EXERCISE REQUIREMENTS: According to the excerpt on microservices and availability, which annotation do some teams think makes them immediately fault tolerant once they add it?

EXCERPT:
# # # #
The best advice I can offer here is to consider why you're adopting microservices in the first place. As Christian has said, it's all about your ability to go faster, innovate, and experiment. Adopting microservices in the way I've described is usually going to create the opposite experience. One useful way to look at this is that organizations create microservices, while teams create well-factored monoliths. The primary reason we want to decompose into microservices is to support individual teams, business owners, and value streams evolving autonomously. While this doesn't necessarily mean one team per microservice, the numbers shouldn't be radically out of proportion.
One more thing I'd like to throw out there and that is proper consideration of quality requirements. I see a lot of teams that are micro focused on availability concerns. Many times, an organization that has had availability challenges in the past will overcorrect. They will overengineer architectures, including far too much redundancy and geographical distribution, and far too many fault tolerance patterns. I'll describe this as "availability by sledgehammer." On the other end of the spectrum, you'll see teams that observe how easy it is to layer in a circuit breaker with Spring Cloud, and they'll think adding the @HystrixCommand annotation makes them immediately fault tolerant.
In both situations, you tend to have a focus on solutions without a clear understanding of the problem. When I ask such teams what their availability requirements are, I get vague answers like "the system can never go down" or "all of our services require five nines." What they've failed to understand is that achieving availability like that is incredibly difficult and costly, and they almost certainly haven't done it. What's worse, they almost certainly don't need it.
At Pivotal we talk a lot about building product management discipline into the business, and part of that is a proper consideration of business needs and priority. Part of that consideration is quality requirements. As we work with the business to write things like user stories, we should be writing stories around things like availability, scalability, security, and performance. We should ask the business "what should the behavior be when business process component X experiences a failure?" We should then properly prioritize all of these stories in context with the business logic stories. At that point, we start to understand how to architect the system with appropriate tradeoffs considered.
# # # #
COLLECTED DATA:
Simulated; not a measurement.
{"formula": "C11H12N2OS", "space_group": "P-1", "property": "electric field gradients and quadrupole couplings", "method": {"name": "r²SCAN+rVV10", "program": "dft", "known_error": "In our tests on 74 crystals, 83 quadrupole couplings of various elements lay typically 10% from the measured ones, and within 25% four times in five, though small ones can be far off."}, "notes": ["The gradients are for atoms at rest. Vzz is the tensor's principal value of largest size. A coupling is the size of eQVzz/h, for the isotope's tabulated quadrupole moment Q (Stone, IAEA, INDC(NDS)-0833, 2021). A site's number counts its element's sites in the structure's order.", "Our tests had no ²H, and no ¹⁴N in a molecule. Where water or a CH₃, NH₃ or NH₄ group turns, a measured coupling is an average, and can be far smaller.", "The remaining notes are on the crystal's structure and ground state.", "In a crystal of molecules, the gap in r²SCAN+rVV10 was typically 35 to 45% narrower than by G₀W₀ in our tests."], "caution": "Some of these results are doubtful; see the notes after them.", "values": {"sites": {"C1": {"Vzz_1e21_V_per_m2": -2.24, "asymmetry": 0.51}, "C2": {"Vzz_1e21_V_per_m2": 2.6, "asymmetry": 0.19}, "C3": {"Vzz_1e21_V_per_m2": 3.73, "asymmetry": 0.77}, "C4": {"Vzz_1e21_V_per_m2": -1.33, "asymmetry": 0.73}, "C5": {"Vzz_1e21_V_per_m2": -0.79, "asymmetry": 0.9}, "C6": {"Vzz_1e21_V_per_m2": 2.45, "asymmetry": 0.24}, "C7": {"Vzz_1e21_V_per_m2": -2.28, "asymmetry": 0.19}, "C8": {"Vzz_1e21_V_per_m2": 0.73, "asymmetry": 0.11}, "C9": {"Vzz_1e21_V_per_m2": 0.39, "asymmetry": 0.23}, "C10": {"Vzz_1e21_V_per_m2": 2.53, "asymmetry": 0.13}, "C11": {"Vzz_1e21_V_per_m2": 2.77, "asymmetry": 0.32}, "H1": {"Vzz_1e21_V_per_m2": 2.93, "asymmetry": 0.06, "isotope": "2H", "quadrupole_coupling_size_MHz": 0.203, "highest_NQR_line_MHz": 0.155}, "H2": {"Vzz_1e21_V_per_m2": 2.74, "asymmetry": 0.02, "isotope": "2H", "quadrupole_coupling_size_MHz": 0.189, "highest_NQR_line_MHz": 0.143}, "H3": {"Vzz_1e21_V_per_m2": 2.76, "asymmetry": 0.03, "isotope": "2H", "quadrupole_coupling_size_MHz": 0.191, "highest_NQR_line_MHz": 0.144}, "H4": {"Vzz_1e21_V_per_m2": 2.81, "asymmetry": 0.03, "isotope": "2H", "quadrupole_coupling_size_MHz": 0.194, "highest_NQR_line_MHz": 0.147}, "H5": {"Vzz_1e21_V_per_m2": 2.98, "asymmetry": 0.07, "isotope": "2H", "quadrupole_coupling_size_MHz": 0.206, "highest_NQR_line_MHz": 0.158}, "H6": {"Vzz_1e21_V_per_m2": 2.66, "asymmetry": 0.04, "isotope": "2H", "quadrupole_coupling_size_MHz": 0.184, "highest_NQR_line_MHz": 0.14}, "H7": {"Vzz_1e21_V_per_m2": 2.77, "asymmetry": 0.01, "isotope": "2H", "quadrupole_coupling_size_MHz": 0.192, "highest_NQR_line_MHz": 0.144}, "H8": {"Vzz_1e21_V_per_m2": 2.93, "asymmetry": 0.22, "isotope": "2H", "quadrupole_coupling_size_MHz": 0.203, "highest_NQR_line_MHz": 0.163}, "H9": {"Vzz_1e21_V_per_m2": 2.61, "asymmetry": 0.04, "isotope": "2H", "quadrupole_coupling_size_MHz": 0.181, "highest_NQR_line_MHz": 0.137}, "H10": {"Vzz_1e21_V_per_m2": 2.79, "asymmetry": 0.06, "isotope": "2H", "quadrupole_coupling_size_MHz": 0.193, "highest_NQR_line_MHz": 0.148}, "H11": {"Vzz_1e21_V_per_m2": 2.79, "asymmetry": 0.03, "isotope": "2H", "quadrupole_coupling_size_MHz": 0.193, "highest_NQR_line_MHz": 0.146}, "H12": {"Vzz_1e21_V_per_m2": 2.92, "asymmetry": 0.07, "isotope": "2H", "quadrupole_coupling_size_MHz": 0.202, "highest_NQR_line_MHz": 0.155}, "O": {"Vzz_1e21_V_per_m2": -14.7, "asymmetry": 0.07, "isotope": "17O", "quadrupole_coupling_size_MHz": 9.12, "highest_NQR_line_MHz": 2.73}, "N1": {"Vzz_1e21_V_per_m2": -7.0, "asymmetry": 0.36, "Vzz_axis": "at 89° to the line to its nearest atom, an H", "isotope": "14N", "quadrupole_coupling_size_MHz": 3.46, "highest_NQR_line_MHz": 2.91}, "N2": {"Vzz_1e21_V_per_m2": -6.2, "asymmetry": 0.54, "Vzz_axis": "at 55° to its shortest bond (to C)", "isotope": "14N", "quadrupole_coupling_size_MHz": 3.06, "highest_NQR_line_MHz": 2.71}, "S": {"Vzz_1e21_V_per_m2": 17.7, "asymmetry": 0.8, "isotope": "33S", "quadrupole_coupling_size_MHz": 29.8, "highest_NQR_line_MHz": 16.4}}}, "structure": {"cell": {"a": 5.234, "b": 7.291, "c": 13.442, "alpha": 93.12, "beta": 90.41, "gamma": 106.83}, "sites": [["C", "2i", 0.0525, 0.3512, 0.3073], ["C", "2i", 0.0682, 0.6464, 0.8654], ["C", "2i", 0.0728, 0.2329, 0.6403], ["C", "2i", 0.0867, 0.3091, 0.4672], ["C", "2i", 0.0968, 0.169, 0.8229], ["C", "2i", 0.1216, 0.4103, 0.2114], ["C", "2i", 0.2096, 0.7656, 0.6778], ["C", "2i", 0.2413, 0.2668, 0.7339], ["C", "2i", 0.2777, 0.2144, 0.9156], ["C", "2i", 0.328, 0.7593, 0.8487], ["C", "2i", 0.4013, 0.8204, 0.7543], ["H", "2i", 0.0133, 0.6015, 0.9398], ["H", "2i", 0.0275, 0.0139, 0.8064], ["H", "2i", 0.0811, 0.7837, 0.1641], ["H", "2i", 0.1761, 0.1407, 0.9792], ["H", "2i", 0.3206, 0.4982, 0.197], ["H", "2i", 0.3115, 0.4225, 0.7496], ["H", "2i", 0.3411, 0.3686, 0.9361], ["H", "2i", 0.3955, 0.4099, 0.5706], ["H", "2i", 0.4197, 0.2209, 0.7179], ["H", "2i", 0.3996, 0.0905, 0.2604], ["H", "2i", 0.4572, 0.1689, 0.9033], ["H", "2i", 0.4734, 0.8001, 0.9097], ["O", "2i", 0.1598, 0.8668, 0.3664], ["N", "2i", 0.2017, 0.3255, 0.5603], ["N", "2i", 0.2171, 0.3934, 0.3917], ["S", "2i", 0.2467, 0.8257, 0.5547]], "relaxed_in": "r²SCAN+rVV10", "starting_structure": "a measured one from the Crystallography Open Database"}, "ground_state": {"method": "r²SCAN+rVV10", "program": "dft", "energy_above_hull_meV_per_atom": 149, "magnetic_order": "none"}, "notes_on_the_results": {"notes": ["By Löwdin's projections, N1's p orbital along the axis of Vzz holds 1.57 electrons, and the two across it 1.24 each on average; N2's p orbital along the axis of Vzz holds 1.55 electrons, and the two across it 1.20 each on average. These counts move charge from anions to cations, so they compare only between sites with like neighbours, and to about 0.03 electron. In our tests such counts followed large changes of a gradient, but not always those of about 10%.", "Where the asymmetry is near 1, Vzz's sign and axis say little."]}, "run_times": {"this_property": ["r²SCAN+rVV10 single point with electric field gradients (54 atoms, 96 k-points): 38 s on 16 vCPUs (AMD EPYC).", "r²SCAN+rVV10 single point (54 atoms, 96 k-points): 36 s on 16 vCPUs (AMD EPYC).", "Together these used 20 vCPU-minutes."]}}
# # # #
EXPECTED ANSWER: The @HystrixCommand annotation.